Nationalism is a kind of ethnocentrism expressed in radical ethnic feelings that sometimes slip towards xenophobia and reject other peoples who are held to be of lower rank, edging toward racism. This phenomenon at origin is not old; it was created and developed since the nineteenth century ce with the Romantic Movement. It is more complex than ethnicity. The aim of nationalists is to gather into one nation-state all the parts of homogeneous ethnic groups or to separate their own group from one or some other groups in order to have full independence. At the origin of this secession, there is often a clash of interests.
This nationalism is based above all on common language and religion, so that some areas become unified under the leadership of one of them. So Germany unified under the king of Prussia, and Italy under the king of Piedmont. Besides this centripetal movement, there was, and there still is a possible centrifugal movement; the dismemberment of the Habsburg Empire provides a good example of this.
Nationalism is not a natural sentiment; it is nourished with myths, the so-called foundation myths, legendary stories and rewriting of historical events, making reference to glorious ancestors, for example in France Saint Louis exercising justice under an oak, Joan of Arc, or the anti-Roman Vercingetorix. The nation is now a legal notion, which is completely foreign to the concepts of ancient peoples.
It does not seem that the Mesopotamian people knew this kind of nationalist feeling and above all did not feel racial contempt for the Aramaeans, Hebrews, or others. However, in Babylonia and in Assyria, the ruling class and perhaps the people tried to create a coherent political entity and wanted self-government.
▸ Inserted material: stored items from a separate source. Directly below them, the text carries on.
  45   45   45     Sr   38  --   1.48635491E+02  3.61136426E+01  3.18584888E-01  8.64454146E+00
  46   46   46     Sr   38  --   1.46912780E+02  4.22607603E+01  1.90480749E+00  8.64831110E+00
  47   47   47     Sr   38  --   1.59348374E+02  3.53098825E+01  2.86630431E-01  8.65961030E+00
  48   48   48     Sr   38  --   1.48420200E+02  3.49809610E+01 -1.06884246E+00  8.67955301E+00
------------------------------------------------------------------------------------------------
  Sum                            1.09286174E+04  1.53226065E+03 -3.35889094E-11  4.64000030E+02
```

critic2 took 11.8 s, reading the grids included, with 16 threads (AMD EPYC).

Then they were found with those settings in the hybrid HSE06.

```
       N       E                     dE             d eps       ncg     rms          rms(c)
DAV:   1    -0.312916481589E+03   -0.31292E+03   -0.15054E+01  1056   0.123E+01    0.290E+01
DAV:   2    -0.313007809194E+03   -0.91328E-01   -0.75247E-01  1584   0.191E+00    0.367E+01
DAV:   3    -0.312991546968E+03    0.16262E-01   -0.62417E-02  1088   0.522E-01    0.293E+01
DAV:   4    -0.312974830336E+03    0.16717E-01   -0.19716E-02   960   0.354E-01    0.224E+01
DAV:   5    -0.312967884495E+03    0.69458E-02   -0.15546E-02   888   0.276E-01    0.169E+01
DAV:   6    -0.312964692505E+03    0.31920E-02   -0.34380E-03   784   0.199E-01    0.127E+01
DAV:   7    -0.312962566195E+03    0.21263E-02   -0.11274E-03   592   0.171E-01    0.949E+00
DAV:   8    -0.312961419173E+03    0.11470E-02   -0.11176E-03   584   0.136E-01    0.707E+00
DAV:   9    -0.312960853146E+03    0.56603E-03   -0.73124E-04   584   0.122E-01    0.524E+00
DAV:  10    -0.312960554624E+03    0.29852E-03   -0.53373E-04   608   0.112E-01    0.392E+00
DAV:  11    -0.312960405472E+03    0.14915E-03   -0.41377E-04   560   0.891E-02    0.291E+00
DAV:  12    -0.312960338684E+03    0.66788E-04   -0.31736E-04   560   0.792E-02    0.217E+00
DAV:  13    -0.312960316473E+03    0.22211E-04   -0.26988E-04   560   0.660E-02    0.161E+00
DAV:  14    -0.312960316713E+03   -0.24073E-06   -0.22255E-04   560   0.605E-02
   1 F= -.31296032E+03 E0= -.31296032E+03  d E =-.402460E-29
```

```
* Integrated atomic properties
# Integrable properties 1 to 4
# Id   cp   ncp   Name  Z   mult     Volume            Pop             Lap          electrons
  1    1    1      N    7   --   1.68769151E+02  9.01418043E+00 -1.12862181E+00  7.00353724E+00
  2    2    2      N    7   --   1.77701135E+02  9.05901100E+00 -8.13122104E-01  7.01430076E+00
  3    3    3      N    7   --   1.72325983E+02  8.97161430E+00 -5.89897174E-01  7.00608920E+00
  4    4    4      N    7   --   1.68596589E+02  8.96669187E+00  2.24069218E-01  7.00422943E+00
  5    5    5      N    7   --   1.77577091E+02  9.07038348E+00 -3.53439749E-01  7.01407522E+00
  6    6    6      N    7   --   1.68553505E+02  9.00619558E+00 -1.34574979E+00  7.00342666E+00
  7    7    7      N    7   --   1.68817642E+02  8.99340376E+00 -9.81711413E-02  7.00451540E+00
  8    8    8      N    7   --   1.72585440E+02  8.96850465E+00  7.37819398E-03  7.00631555E+00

The Babylonians had a feeling of superiority over the Assyrians in intellectual activities and made every effort to keep up their own customs and cultural traditions against the Assyrians. Assyrians, on the other hand, glorified their military power and were very proud of exercising their influence on the bordering countries, even in remote regions. It is beyond all doubt that the opposition between these two ‘‘nations’’ certainly resulted from the geopolitical contrast between the northern and the southern parts of Mesopotamia, that is, between Babylonia, an area of irrigated fields with palm groves and flourishing sea-trade through the Persian Gulf, and Assyria, a hilly land with rainfall farming interacting with nearby mountain peoples and Anatolia, modern Turkey.